Mathematica can do all of these.
In[14]:=
(E^(I r)//ExpToTrig)/.r->\[Pi]

Out[14]:=
-1

I don't believe you got the derivative right.
If you want to check, do D[f,x]-(whatyoudidbyhand)//FullSimplify.
If they are equal, you'll get 0.

Matt

----- Original Message -----
From: "Ian Fan" <ian at v-wave.com>
To: mathgroup at smc.vnet.net
Subject: [mg25664] [mg25625] Simple equation checking..

>
> Hi again, thanks for all the help with my last question but now I am stuck
> with another problem if anyone would be so kind enough to help.
>
> I am looking for a way to check equations, for example, the derivative of
> ((x^3 - 4x + 3)/x^(4/3) is (5x^(10/3) - 8x^(7/3) - 12x^(1/3))/(3x^(8/3))
> when calculated via hand but is (3x^2 - 4)/x^(4/3) - 4(x^3 - 4x +
> 3)/(3x^(7/3)) when put through mathematica.
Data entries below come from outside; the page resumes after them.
- EuPtBr6 (space group P-31m): ML-PBE0 static relative permittivity 7
- CaSrPdO3 (space group C2/m): ML-DFT-HSE06 high-frequency relative permittivity 4.6
- junction between PbSn0.25Zr0.75O3 and AgTaO3, coherently strained to (001)-oriented Ba0.5Ca0.5TiO3: an ML model of a dielectric-dependent hybrid + SOC (remark: this method failed a lab check) conduction band offset ΔEc (positive if lower in PbZr0.75Sn0.25O3) 0.0 eV
- Mg3Ag4TeO8 (space group #166): ML-DFT-r2SCAN bulk modulus K 120 GPa
- NdZrSe3 (space group Cmcm): ML-DFT-r2SCAN formation energy per atom -1.9 eV atom⁻¹
- melt-quenched amorphous Fe20Hf12Si68: ML-DFT-r2SCAN (remark: a learned potential made the glass; the modulus is about 15% above a fully relaxed glass's) Young's modulus of elasticity 142 GPa
- BL OsOBr2: ML-r2SCAN+rVV10 (remark: this method failed a lab check) ideal work of separation 0.28 J m⁻²
- amorphous SiO2/HfO2 stack with an oxide layer whose cations are 75% aluminum and 25% thallium: ML-DFT-r2SCAN (remark: a learned potential made the glass; this method failed a lab check; the HfO2 is largely crystalline) change in threshold voltage -0.31 V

What I would like to do is if
> there is any way to equate the two and see if the statement is true
because
> obviously it can look like two completely different answers (to a student)
> when they are in fact the same.
>
> Another example would be, is there any way to check if E^(:ii:Pi) = -1 was
> true (at least according to the Euler-Moivre equation), using Mathematica?
>
> I tried using the "Check" command but I don't know what two arguments
there
> are (I tried putting in lhs,rhs but I just got the former as an output).
>